The federal government now aims to resettle 25,000 Syrian refugees by the end of February 2016, missing its initial year-end deadline by two months.
According to Health Minister Jane Philpott, chair of a special committee coordinating the government’s Syrian resettlement effort, a minimum of 10,000 Syrian refugees will arrive in Canada by Dec. 31; the remaining 15,000 will follow by the end of February 2016.
Fifteen thousand refugees will arrive as government-assisted refugees, while 10,000 will arrive through private sponsorship.
Initial target proved too ambitious
John McCallum, the Minister of Immigration, rejected suggestions from reporters that security concerns factored into this decision. “This is a happy day and this is an important day for Canada,” he said. “Yes, we want to bring them fast, but we also want to do it right.”
Minister McCallum and government officials both said the government’s initial year-end deadline was revised to ensure communities in Canada were ready to deal with the influx of refugees, as well as in response to the need to identify refugees for resettlement.
Both also sought to allay security and health concerns. “We will not compromise the quality of the security work that must get done,” said Public Safety Minister Ralph Goodale.
All Syrian refugees will undergo rigorous security and health screening processes. If there are any concerns at any point, the file will be set aside for potential future consideration, said Goodale.
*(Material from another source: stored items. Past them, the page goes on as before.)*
When CdMnTi2O6 (space group #148) (R-3 chemical order, 100% hetero-pairs) is calculated with DFT-PBE, the volume is 11.6 Å³ per atom.
We ran r2SCAN+D3(BJ) on TlIn2P3 (space group I-4m2) and found that its volume is 25.9 Å³ per atom.
When HgSiNBi (space group P3m1) is calculated with DFT-PBE, the formation energy is 0.48 eV per atom.
When TiWRuAg (space group #99) is calculated with PET-OMat-S (machine-learned potential), the lowest optical phonon at the zone centre (negative if imaginary) is 104.5 cm⁻¹.
When ilmenite-type zinc tin trioxide is calculated with PET-OMat-S (machine-learned potential), the volume is 11.9 Å³ per atom.
When FeCo3 (space group #187) is calculated with WC, the magnetic moment is 1.85 μB per atom.
When ordered Ta0.5Nb0.5P (space group #44) (Imm2 chemical order, 33% hetero-pairs) is calculated with DFT (r2SCAN), the formation energy is -1.06 eV per atom.
We ran DFT-PBEsol on a two-dimensional crystal of VWSe4 and found that its density of states within about 0.2 eV of the Fermi level is 0.551 states/eV per atom, its spin polarisation near the Fermi level is -8.17 % and its largest spin moment on one atom is 0.503 μB.
We ran MACE-MPA-0 (machine-learned potential) on SrHfCo2Ga10 (space group #47) and found that its shear modulus (Hill average) is 50.00 GPa and its Young's modulus (Hill average) is 124.5 GPa.
We ran DFT-PBEsol on Pb4SnSe5 (space group R-3m) (-1% biaxial strain in the (0001) plane) and found that its energy relative to the unstrained cell is 1.347 meV/atom and its mean in-plane stress, positive in tension is -0.755 GPa.
We ran DFT-PBEsol on BaHgF4 (space group #166) (P = 2 GPa) and found that its volume is 16.5 Å³ per atom.
When SnSi2O6 (space group #21) is calculated with GLLB-SC, the theoretical band gap is 6.40 eV.
We ran MACE-MPA-0 (machine-learned potential) on Ba2PbHf3O9 (space group #123) (remark: without LO-TO splitting) and found that its highest zone-center phonon is 737 cm⁻¹.
We ran CHGNet 0.3.0 (machine-learned potential) on LiInSe2 (space group Pna21) (-1% biaxial strain in the (010) plane) and found that its volume is 27.1 Å³ per atom.
We ran DFT-PBE on ditantalum pentoxide (space group #65) (P = 2.5 GPa) (remark: without LO-TO splitting) and found that its highest zone-center phonon is 856 cm⁻¹.
Measurements on BaSi (Cmcm) at ambient pressure find a volume of 30.97 Å³/atom (diffraction). When barium monosilicide (space group #63) (P = 1.5 GPa) is calculated with DFT-PBEsol, the volume is 29.2 Å³ per atom.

DFT results

[dielectric-dependent PBE0] amorphous Ca2Sc2O5 on 4H-SiC (remark: a learned potential made the glass): calculated insulator band gap = 5.65 eV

{"compound": "Ba2AgAl", "space_group": "R3m", "method": "PBEsol", "atomic volume [Å3/atom]": 40}
{"compound": "SrLiAs", "space_group": "P6_3/mmc", "method": "vdW-DF-C09", "atomic volume [Å3/atom]": 23, "observed": "SrLiAs (Pnma): volume 23.13 Å³/atom (295 K, diffraction)"}
{"compound": "Zr3Ir", "space_group": "Pm-3n", "method": "SOGGA", "atomic volume [Å3/atom]": 19, "observed": "Zr3Ir (I-42m): volume 20.59 Å³/atom (diffraction)"}
{"compound": "antiperovskite Ba3SnO", "space_group": "Pm-3m", "system": "+3% biaxial strain in the (001) plane", "method": "r2SCANh+SOC", "atomic volume [Å3/atom]": 34, "observed": "unstrained Ba3SnO (Pm-3m): volume 32.34 Å³/atom (diffraction)"}
{"compound": "MgPt2Ni", "space_group": "P4/mmm", "system": "spins alternating (100) planes", "method": "PBEsol", "atomic volume [Å3/atom]": 14}
{"compound": "RuAl2", "space_group": "I4/mmm", "system": "biaxially strained by -0.75% in the (100) plane", "method": "HSE06", "atomic volume [Å3/atom]": 13}
{"compound": "Ca3La6BC2Ga3", "space_group": "C2/m", "method": "MACE-MPA-0 (machine-learned potential)", "atomic volume [Å3/atom]": 27}
{"compound": "Y3Ta2N5O2", "space_group": "I4/mmm", "method": "PBEsol", "atomic volume [Å3/atom]": 13}
{"compound": "MnRh5Ga6", "space_group": "Immm", "method": "PBEsol", "atomic volume [Å3/atom]": 13}
{"compound": "Bi4S2SeTe3", "space_group": "Imm2", "method": "r2SCAN", "atomic volume [Å3/atom]": 31}
{"compound": "GeH2ClI", "space_group": "Pna2_1", "system": "P = 8 GPa", "method": "rVV10", "atomic volume [Å3/atom]": 17}
{"compound": "SrAg4Zn", "space_group": "P-6m2", "system": "biaxially strained by +2% in the (0001) plane", "method": "r2SCAN+SOC", "atomic volume [Å3/atom]": 22}
{"compound": "WC-type vanadium carbide", "method": "SCAN", "atomic volume [Å3/atom]": 9, "observed": "VC (Fm-3m): volume 9.14 Å³/atom (diffraction)"}
{"compound": "ScGeSbSe4", "space_group": "R3m", "system": "+1.6% biaxial strain in the (0001) plane", "method": "LDA", "atomic volume [Å3/atom]": 24}
{"compound": "Cu3AgCd2Si2Se8", "space_group": "C2", "method": "PET-OMAD-S (machine-learned potential)", "atomic volume [Å3/atom]": 23}
{"compound": "SnGe3Se3Te", "space_group": "Amm2", "system": "biaxially strained by +2% in the (100) plane", "method": "LDA", "atomic volume [Å3/atom]": 24}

Within r2SCAN meta-GGA, the (10-1) surface of Sr8InSn7O24 in P-1 is found to have a γ_surf of 1.34 J/m2.

the (213̄1) Sc₃AlO₆ surface in R3̄ was studied in r2SCAN meta-GGA, where its γ_surf equals 1.50 J/m2.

Compound  Space group  Functional  Volume per atom [Å³/atom]  experiment
Ta2LiNaS4  P-3m1  r2SCAN  16.6  -
SrI2 (strontium iodide)  Pnma  r2SCAN  39.6  volume 42.38 Å³/atom (diffraction)
Bi2O3 (bismuth oxide)  P4_2/mnm  r2SCAN+rVV10  16.3  Bi2O3 (P-421c): volume 16.88 Å³/atom (diffraction)
Sn2Pt5  P4/mmm  PBE  18.0  -
CoPtF6  R-3  HSE06  13.0  volume 12.46 Å³/atom (diffraction)
CuCs2O2  Ibam  r2SCAN  22.5  CuCs2O2 (I4/mmm): volume 23.03 Å³/atom (diffraction)
K2TiBr6 (potassium hexabromotitanate)  Fm-3m  r2SCAN  31.5  -
SnGaSr  P6_3/mmc  PBE  29.1  volume 27.91 Å³/atom (diffraction)
V2CoCl6  Pnn2  r2SCAN+U+rVV10  21.0  -
DyCuS2  P3m1  vdW-DF3-opt2  20.0  DyCuS2 (Pnma): volume 20.95 Å³/atom (diffraction)
Hf4Y2O11  Cm  PBE  12.3  -
ZrH4Si2O4  P-4m2  r2SCAN+D4  15.1  -
Os2Hf Laves phase  -  PBE  16.8  -
Cr2Nb4O13  Cm  r2SCAN+U  13.1  -
BePt2  Cmcm  r2SCAN  12.8  -
K2PtI6 (potassium hexaiodoplatinate)  P4/mnc  PBE  40.2  volume 37.90 Å³/atom (diffraction)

Calculated properties

With DFT (r2SCAN), we obtain for BeCd2HgO4 [Pmn21, no. 31] a density of 7.71 g/cm³, an energy above competing phases of 134 meV/atom and a cohesive energy of 3.57 eV/atom.
Calculations on a neutral vacant bismuth site in BiAlAgY4Ca [P4/mbm, no. 127] with DFT (r2SCAN) yield a change of the net moment by a vacancy of 0.00 μB.
Calculations on CuIr [P4/nmm, no. 129] with DFT (r2SCAN) yield a density of 16.50 g/cm³, an energy above competing phases of 23 meV/atom, a cohesive energy of 5.47 eV/atom and a states at Fermi level of 0.53 per eV per atom.
Calculations on the (01-12) surface of In2Se [P-3m1] with r2SCAN+rVV10 yield a surface energy of 0.40 J/m².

Priorities on eligible Syrian refugees remain
To be eligible for resettlement under this program, refugees must be either Syrian nationals or stateless persons who are former residents of Syria.
Canada will only consider Syrians located either in Lebanon, Jordan or Turkey. Refugees must be registered either with the United Nations Refugee Agency (UNHCR) or the Turkish government.
In terms of government-assisted refugees, certain groups will continue to be prioritized as they have been for the past several years. These include:
- Complete families, whatever their composition;
- Women at risk;
- Members of the lesbian, gay, transsexual, bisexual or intersex (LGBTI) community;
- Single adult men, if they are identified as a member of the LGTBI community, or if they are accompanying their parents as part of a family.
Officials confirmed while unaccompanied men may still be resettled, they will not be prioritized.
These priorities don’t apply to privately sponsored refugees.
Settlement challenges still to be addressed
Ministers and officials both highlighted the considerable settlement needs that will need to be addressed, including housing and psychosocial supports.
Government officials will hold a workshop this weekend with settlement service providers and municipalities from across Canada to discuss how to meet those challenges and what additional resources might be required.
The government has already announced it will spend $678 million over six years to expedite the resettlement of refugees and support their integration in Canada. Between $325 million and $377 million will be directed toward refugee settlement and integration.